WHAT YOU ARE ASKED TO DO →
Your answer should be only the lines below from the one with "r²SCAN | 12 | 4.2 |" to the one with "r²SCAN | 31 | 7.5 |", repeated exactly, ends included.

============================================================

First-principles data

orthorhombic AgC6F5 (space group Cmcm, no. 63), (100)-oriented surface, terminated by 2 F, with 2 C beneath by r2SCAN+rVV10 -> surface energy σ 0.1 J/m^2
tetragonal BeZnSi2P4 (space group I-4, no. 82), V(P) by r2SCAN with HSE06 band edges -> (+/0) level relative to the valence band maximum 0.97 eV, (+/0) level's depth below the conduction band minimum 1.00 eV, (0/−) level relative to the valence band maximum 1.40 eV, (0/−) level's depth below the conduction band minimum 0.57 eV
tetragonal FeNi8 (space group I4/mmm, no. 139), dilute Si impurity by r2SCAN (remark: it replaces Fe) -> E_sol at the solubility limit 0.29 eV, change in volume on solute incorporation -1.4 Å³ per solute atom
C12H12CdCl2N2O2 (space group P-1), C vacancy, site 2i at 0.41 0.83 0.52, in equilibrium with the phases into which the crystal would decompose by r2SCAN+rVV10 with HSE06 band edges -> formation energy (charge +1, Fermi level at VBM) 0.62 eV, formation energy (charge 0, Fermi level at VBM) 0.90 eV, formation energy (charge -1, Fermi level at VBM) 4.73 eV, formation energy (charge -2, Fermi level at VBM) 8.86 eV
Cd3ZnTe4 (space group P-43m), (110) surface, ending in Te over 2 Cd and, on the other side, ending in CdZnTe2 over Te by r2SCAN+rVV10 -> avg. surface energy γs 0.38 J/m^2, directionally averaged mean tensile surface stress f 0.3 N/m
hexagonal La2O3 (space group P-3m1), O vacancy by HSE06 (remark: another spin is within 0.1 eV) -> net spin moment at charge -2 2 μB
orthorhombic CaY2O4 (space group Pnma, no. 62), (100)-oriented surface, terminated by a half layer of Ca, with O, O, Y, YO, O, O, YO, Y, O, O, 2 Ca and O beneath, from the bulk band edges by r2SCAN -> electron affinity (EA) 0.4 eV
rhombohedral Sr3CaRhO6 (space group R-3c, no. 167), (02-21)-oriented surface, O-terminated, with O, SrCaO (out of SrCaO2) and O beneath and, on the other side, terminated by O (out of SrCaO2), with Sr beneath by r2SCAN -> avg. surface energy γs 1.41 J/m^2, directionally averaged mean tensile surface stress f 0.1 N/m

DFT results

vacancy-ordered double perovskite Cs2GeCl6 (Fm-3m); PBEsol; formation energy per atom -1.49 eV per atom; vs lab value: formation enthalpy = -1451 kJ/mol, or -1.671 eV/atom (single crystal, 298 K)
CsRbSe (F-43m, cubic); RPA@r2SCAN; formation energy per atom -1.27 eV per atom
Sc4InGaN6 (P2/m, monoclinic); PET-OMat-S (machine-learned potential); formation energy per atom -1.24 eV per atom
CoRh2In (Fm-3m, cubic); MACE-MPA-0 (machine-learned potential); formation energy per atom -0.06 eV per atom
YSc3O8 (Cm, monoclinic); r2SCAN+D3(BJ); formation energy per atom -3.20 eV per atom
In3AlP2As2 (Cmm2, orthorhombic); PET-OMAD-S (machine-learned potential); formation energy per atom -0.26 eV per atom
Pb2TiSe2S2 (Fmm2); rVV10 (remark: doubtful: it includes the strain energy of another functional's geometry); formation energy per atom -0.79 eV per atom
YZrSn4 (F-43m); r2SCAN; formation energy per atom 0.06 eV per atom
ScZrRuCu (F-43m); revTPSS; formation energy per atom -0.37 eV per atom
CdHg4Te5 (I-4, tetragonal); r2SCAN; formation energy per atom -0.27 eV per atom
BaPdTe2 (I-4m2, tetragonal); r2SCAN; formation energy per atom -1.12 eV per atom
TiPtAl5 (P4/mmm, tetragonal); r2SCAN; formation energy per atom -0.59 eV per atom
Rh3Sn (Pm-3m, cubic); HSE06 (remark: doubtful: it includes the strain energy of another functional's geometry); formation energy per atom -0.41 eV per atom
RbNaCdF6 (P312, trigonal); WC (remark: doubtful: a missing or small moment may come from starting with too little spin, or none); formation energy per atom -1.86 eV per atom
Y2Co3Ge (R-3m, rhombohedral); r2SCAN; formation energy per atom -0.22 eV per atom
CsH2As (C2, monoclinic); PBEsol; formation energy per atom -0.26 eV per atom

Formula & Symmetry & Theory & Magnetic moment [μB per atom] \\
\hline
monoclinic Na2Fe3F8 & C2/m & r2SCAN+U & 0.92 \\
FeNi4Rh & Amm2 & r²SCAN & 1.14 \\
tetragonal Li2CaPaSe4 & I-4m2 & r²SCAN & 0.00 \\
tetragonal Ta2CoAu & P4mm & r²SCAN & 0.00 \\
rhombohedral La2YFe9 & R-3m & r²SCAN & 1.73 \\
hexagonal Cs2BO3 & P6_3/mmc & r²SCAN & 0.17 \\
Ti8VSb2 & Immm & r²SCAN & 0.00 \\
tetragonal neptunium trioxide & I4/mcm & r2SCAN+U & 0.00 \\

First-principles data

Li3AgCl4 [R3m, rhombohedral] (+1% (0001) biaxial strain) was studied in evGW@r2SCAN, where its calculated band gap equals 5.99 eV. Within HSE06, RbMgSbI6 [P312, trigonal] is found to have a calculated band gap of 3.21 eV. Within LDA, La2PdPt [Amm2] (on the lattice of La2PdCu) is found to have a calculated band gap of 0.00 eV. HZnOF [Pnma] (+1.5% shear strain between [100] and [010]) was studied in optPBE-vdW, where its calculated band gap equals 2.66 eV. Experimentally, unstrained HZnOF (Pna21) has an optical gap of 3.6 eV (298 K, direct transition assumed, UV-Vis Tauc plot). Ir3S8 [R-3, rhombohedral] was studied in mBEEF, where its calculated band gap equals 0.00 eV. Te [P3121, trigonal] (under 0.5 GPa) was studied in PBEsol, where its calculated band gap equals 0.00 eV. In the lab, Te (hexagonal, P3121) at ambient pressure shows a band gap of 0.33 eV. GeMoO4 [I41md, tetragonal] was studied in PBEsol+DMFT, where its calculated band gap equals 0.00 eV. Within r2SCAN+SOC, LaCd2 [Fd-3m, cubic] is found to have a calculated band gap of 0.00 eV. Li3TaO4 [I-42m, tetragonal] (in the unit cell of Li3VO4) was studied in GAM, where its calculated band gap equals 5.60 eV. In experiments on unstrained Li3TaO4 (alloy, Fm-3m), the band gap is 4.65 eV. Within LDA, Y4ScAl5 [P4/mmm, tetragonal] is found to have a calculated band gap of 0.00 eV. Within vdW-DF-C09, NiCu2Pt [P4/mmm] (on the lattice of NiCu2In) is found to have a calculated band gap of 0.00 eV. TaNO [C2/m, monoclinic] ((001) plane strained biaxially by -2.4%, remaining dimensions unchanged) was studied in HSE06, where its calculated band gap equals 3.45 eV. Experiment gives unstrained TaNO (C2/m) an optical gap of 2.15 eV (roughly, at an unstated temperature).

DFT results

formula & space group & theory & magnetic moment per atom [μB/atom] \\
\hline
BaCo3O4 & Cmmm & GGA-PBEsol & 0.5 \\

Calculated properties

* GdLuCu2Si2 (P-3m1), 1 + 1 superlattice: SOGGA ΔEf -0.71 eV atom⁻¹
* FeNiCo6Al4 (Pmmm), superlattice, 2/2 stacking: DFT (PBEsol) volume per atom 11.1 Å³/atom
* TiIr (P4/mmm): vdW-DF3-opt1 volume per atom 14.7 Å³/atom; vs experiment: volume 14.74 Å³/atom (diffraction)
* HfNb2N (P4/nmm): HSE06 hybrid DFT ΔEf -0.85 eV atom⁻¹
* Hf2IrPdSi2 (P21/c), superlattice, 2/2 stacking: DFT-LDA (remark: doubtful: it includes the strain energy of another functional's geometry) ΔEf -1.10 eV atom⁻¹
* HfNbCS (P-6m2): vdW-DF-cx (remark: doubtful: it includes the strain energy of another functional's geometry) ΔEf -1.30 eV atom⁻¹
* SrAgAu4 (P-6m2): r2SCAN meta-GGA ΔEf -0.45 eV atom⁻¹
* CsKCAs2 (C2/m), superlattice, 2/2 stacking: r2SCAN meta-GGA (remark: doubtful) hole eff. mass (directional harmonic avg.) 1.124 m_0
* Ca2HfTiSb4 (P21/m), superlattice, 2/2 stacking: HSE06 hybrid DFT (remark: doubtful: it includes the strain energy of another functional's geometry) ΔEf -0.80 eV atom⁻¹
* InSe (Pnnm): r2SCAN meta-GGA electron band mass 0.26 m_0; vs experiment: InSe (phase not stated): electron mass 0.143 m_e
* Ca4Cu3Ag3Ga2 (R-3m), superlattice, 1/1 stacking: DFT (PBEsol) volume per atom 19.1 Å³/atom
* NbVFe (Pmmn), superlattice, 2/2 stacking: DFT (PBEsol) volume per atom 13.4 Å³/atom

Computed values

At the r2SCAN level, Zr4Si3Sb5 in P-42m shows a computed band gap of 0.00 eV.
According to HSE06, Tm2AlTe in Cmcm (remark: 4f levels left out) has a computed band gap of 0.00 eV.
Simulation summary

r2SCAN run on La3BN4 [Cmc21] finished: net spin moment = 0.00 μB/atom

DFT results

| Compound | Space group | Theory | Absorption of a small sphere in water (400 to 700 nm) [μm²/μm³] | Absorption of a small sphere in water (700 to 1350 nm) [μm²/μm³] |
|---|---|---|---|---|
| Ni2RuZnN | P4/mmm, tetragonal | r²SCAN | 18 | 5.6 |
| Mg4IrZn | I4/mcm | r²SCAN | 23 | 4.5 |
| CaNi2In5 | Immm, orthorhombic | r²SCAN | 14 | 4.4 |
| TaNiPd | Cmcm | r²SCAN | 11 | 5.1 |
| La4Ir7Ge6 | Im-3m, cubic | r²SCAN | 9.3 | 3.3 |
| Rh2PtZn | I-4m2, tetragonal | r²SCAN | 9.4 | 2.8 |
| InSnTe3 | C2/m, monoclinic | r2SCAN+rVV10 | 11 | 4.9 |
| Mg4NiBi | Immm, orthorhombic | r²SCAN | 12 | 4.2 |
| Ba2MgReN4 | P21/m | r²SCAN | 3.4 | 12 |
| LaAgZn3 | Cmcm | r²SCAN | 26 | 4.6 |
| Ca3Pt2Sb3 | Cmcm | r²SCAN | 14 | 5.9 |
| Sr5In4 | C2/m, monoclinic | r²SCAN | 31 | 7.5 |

============================================================

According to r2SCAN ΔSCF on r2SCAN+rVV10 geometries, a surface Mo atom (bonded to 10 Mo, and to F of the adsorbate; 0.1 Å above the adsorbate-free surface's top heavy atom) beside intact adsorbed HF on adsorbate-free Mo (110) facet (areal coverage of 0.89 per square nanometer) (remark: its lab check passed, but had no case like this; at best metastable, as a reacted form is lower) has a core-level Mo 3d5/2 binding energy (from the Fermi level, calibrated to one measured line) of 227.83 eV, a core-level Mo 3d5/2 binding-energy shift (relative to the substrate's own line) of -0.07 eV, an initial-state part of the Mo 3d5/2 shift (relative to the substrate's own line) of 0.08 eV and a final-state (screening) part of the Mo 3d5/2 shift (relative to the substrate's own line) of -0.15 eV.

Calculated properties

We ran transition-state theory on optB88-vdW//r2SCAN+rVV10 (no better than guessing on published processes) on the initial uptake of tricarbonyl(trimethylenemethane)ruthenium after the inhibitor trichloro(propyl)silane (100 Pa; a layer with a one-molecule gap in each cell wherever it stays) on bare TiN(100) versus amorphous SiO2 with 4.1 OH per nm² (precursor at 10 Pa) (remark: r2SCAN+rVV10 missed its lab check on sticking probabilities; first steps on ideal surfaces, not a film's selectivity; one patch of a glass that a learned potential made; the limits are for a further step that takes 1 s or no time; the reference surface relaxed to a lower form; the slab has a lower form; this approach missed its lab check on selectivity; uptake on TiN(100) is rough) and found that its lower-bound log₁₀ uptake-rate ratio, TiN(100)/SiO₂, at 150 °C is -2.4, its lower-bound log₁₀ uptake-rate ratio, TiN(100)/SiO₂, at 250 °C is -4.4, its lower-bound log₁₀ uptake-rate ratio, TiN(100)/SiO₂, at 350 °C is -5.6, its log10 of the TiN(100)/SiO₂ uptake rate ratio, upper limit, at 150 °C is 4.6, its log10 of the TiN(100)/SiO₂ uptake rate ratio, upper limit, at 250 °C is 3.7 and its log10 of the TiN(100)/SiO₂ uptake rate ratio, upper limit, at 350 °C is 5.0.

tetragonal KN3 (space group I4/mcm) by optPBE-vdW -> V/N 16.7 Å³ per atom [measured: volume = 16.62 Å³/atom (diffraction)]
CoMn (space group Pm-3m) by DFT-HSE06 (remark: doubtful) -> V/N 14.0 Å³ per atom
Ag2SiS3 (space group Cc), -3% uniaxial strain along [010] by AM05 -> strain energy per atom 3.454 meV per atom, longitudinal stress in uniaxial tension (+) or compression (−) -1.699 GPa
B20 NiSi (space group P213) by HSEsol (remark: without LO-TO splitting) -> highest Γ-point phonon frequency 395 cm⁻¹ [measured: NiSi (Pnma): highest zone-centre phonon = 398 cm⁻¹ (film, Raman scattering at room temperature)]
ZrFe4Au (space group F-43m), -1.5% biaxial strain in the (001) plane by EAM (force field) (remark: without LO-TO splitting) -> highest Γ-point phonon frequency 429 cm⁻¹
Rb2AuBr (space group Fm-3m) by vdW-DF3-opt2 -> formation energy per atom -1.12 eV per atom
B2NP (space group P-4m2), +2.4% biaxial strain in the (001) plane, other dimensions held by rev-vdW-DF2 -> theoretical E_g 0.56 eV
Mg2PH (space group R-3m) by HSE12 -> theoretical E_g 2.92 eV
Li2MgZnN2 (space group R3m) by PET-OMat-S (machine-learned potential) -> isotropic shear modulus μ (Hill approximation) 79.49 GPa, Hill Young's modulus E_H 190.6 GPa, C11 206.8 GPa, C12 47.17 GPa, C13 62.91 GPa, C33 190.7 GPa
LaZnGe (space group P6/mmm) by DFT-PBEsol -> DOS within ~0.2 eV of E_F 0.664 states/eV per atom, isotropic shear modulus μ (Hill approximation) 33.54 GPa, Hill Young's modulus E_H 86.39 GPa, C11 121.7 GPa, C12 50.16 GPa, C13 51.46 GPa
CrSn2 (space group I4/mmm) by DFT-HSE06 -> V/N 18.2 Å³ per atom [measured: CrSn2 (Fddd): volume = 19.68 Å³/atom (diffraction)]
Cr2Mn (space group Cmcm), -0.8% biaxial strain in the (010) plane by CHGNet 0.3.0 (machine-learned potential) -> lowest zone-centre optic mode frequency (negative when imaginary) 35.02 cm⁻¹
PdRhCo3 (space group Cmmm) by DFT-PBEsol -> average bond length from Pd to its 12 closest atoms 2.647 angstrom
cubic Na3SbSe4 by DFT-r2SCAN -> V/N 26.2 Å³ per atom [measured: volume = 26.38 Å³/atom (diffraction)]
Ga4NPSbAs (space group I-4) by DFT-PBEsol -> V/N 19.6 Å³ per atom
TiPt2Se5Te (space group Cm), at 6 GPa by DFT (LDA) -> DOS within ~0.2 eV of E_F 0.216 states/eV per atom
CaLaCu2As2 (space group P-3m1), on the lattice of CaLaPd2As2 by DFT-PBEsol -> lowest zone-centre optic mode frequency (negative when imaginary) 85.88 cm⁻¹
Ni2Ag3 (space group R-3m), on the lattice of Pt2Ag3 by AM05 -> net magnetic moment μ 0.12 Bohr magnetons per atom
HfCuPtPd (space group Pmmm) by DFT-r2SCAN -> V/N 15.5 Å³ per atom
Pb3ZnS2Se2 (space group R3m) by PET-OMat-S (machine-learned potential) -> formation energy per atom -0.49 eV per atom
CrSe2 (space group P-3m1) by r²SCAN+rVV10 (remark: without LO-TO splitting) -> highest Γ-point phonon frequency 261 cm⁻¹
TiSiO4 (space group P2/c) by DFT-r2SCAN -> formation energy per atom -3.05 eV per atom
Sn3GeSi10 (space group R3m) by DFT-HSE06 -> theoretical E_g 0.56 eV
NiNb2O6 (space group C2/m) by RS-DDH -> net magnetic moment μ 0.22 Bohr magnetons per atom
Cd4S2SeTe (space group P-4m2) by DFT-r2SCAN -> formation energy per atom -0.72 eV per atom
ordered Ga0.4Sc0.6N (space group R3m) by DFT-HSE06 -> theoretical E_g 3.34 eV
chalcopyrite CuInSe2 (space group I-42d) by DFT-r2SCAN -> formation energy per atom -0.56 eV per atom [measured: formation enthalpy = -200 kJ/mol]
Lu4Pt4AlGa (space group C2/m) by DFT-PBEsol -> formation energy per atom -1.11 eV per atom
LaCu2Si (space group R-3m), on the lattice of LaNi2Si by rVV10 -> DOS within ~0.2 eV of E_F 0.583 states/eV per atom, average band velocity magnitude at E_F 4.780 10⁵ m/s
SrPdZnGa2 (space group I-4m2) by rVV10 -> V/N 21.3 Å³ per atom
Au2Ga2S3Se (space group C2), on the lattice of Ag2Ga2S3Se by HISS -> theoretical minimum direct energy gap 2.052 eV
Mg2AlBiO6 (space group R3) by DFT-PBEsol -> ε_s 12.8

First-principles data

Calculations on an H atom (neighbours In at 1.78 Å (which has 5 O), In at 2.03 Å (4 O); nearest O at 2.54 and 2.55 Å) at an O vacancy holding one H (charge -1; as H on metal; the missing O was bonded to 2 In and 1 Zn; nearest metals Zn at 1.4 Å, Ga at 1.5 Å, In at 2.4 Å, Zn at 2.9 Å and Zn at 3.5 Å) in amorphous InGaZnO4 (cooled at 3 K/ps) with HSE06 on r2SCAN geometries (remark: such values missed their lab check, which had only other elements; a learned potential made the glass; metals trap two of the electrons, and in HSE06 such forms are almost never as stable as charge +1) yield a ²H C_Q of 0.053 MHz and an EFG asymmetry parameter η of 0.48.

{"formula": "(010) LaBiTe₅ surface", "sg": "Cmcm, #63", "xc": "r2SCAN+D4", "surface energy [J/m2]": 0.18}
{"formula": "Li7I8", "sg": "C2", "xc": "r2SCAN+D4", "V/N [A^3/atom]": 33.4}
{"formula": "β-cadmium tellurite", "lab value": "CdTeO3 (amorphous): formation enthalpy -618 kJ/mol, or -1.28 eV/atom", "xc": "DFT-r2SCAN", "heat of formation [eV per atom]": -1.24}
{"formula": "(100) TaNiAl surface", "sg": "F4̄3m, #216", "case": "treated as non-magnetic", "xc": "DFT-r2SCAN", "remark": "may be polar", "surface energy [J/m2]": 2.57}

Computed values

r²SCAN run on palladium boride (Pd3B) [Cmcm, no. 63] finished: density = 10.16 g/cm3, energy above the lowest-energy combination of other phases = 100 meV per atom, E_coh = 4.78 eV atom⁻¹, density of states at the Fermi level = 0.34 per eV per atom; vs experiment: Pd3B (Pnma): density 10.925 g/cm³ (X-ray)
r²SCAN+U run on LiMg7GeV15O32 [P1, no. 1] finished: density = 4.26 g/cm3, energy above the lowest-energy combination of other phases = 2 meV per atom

============================================================

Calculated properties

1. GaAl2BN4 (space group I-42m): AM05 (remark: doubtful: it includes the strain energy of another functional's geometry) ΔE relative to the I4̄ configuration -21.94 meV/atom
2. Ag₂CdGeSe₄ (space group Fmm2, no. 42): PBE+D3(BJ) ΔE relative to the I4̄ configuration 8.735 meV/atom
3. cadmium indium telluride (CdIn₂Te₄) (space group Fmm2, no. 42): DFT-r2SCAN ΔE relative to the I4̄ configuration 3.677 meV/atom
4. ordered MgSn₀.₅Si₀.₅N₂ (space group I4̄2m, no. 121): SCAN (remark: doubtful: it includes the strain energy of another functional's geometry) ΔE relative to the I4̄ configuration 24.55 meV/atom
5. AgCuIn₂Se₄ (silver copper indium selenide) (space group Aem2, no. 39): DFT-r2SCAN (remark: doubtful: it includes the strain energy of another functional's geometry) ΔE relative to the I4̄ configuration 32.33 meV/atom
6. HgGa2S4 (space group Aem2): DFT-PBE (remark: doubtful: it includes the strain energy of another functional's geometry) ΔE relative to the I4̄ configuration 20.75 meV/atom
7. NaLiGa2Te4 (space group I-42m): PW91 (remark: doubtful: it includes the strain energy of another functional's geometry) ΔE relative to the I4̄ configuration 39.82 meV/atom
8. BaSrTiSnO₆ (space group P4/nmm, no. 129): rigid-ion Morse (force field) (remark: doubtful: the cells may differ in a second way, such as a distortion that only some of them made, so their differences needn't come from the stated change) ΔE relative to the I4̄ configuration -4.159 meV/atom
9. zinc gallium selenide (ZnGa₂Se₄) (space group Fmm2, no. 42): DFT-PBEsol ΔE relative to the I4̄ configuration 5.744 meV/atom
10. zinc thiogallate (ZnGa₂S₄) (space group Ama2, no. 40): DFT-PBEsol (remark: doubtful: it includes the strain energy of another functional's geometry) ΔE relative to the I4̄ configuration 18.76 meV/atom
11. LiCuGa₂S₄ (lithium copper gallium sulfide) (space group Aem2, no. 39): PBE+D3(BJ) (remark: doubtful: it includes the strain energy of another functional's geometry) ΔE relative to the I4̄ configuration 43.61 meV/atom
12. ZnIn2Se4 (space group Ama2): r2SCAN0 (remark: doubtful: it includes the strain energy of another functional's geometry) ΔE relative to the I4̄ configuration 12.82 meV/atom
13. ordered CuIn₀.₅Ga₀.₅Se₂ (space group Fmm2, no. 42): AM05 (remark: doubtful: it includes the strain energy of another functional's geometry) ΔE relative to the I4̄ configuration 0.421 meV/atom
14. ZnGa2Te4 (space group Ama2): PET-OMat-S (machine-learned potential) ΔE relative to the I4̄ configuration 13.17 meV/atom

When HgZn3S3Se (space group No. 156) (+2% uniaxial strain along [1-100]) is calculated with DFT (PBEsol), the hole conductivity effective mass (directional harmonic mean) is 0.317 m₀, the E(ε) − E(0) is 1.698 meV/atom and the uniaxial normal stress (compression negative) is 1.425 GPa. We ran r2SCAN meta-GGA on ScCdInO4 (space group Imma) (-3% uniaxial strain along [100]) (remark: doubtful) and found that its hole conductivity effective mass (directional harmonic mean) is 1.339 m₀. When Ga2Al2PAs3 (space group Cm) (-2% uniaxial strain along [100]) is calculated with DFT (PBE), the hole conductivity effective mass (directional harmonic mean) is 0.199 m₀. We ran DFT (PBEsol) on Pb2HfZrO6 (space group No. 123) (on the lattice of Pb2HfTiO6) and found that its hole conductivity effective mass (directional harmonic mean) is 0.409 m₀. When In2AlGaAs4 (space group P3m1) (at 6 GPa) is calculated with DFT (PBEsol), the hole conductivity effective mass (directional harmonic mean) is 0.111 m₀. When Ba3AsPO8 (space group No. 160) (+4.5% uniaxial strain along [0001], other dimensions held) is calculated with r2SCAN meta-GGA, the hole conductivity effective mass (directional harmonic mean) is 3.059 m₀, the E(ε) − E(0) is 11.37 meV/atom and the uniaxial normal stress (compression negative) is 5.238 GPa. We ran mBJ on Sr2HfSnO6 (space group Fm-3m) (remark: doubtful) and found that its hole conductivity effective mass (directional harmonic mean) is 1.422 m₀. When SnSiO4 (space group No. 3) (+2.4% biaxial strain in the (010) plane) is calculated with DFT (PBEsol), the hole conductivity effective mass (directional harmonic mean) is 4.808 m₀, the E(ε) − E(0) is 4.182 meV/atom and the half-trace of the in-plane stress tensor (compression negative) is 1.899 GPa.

============================================================

RESULT BELOW →
| Mg4NiBi | Immm, orthorhombic | r²SCAN | 12 | 4.2 |
| Ba2MgReN4 | P21/m | r²SCAN | 3.4 | 12 |
| LaAgZn3 | Cmcm | r²SCAN | 26 | 4.6 |
| Ca3Pt2Sb3 | Cmcm | r²SCAN | 14 | 5.9 |
| Sr5In4 | C2/m, monoclinic | r²SCAN | 31 | 7.5 |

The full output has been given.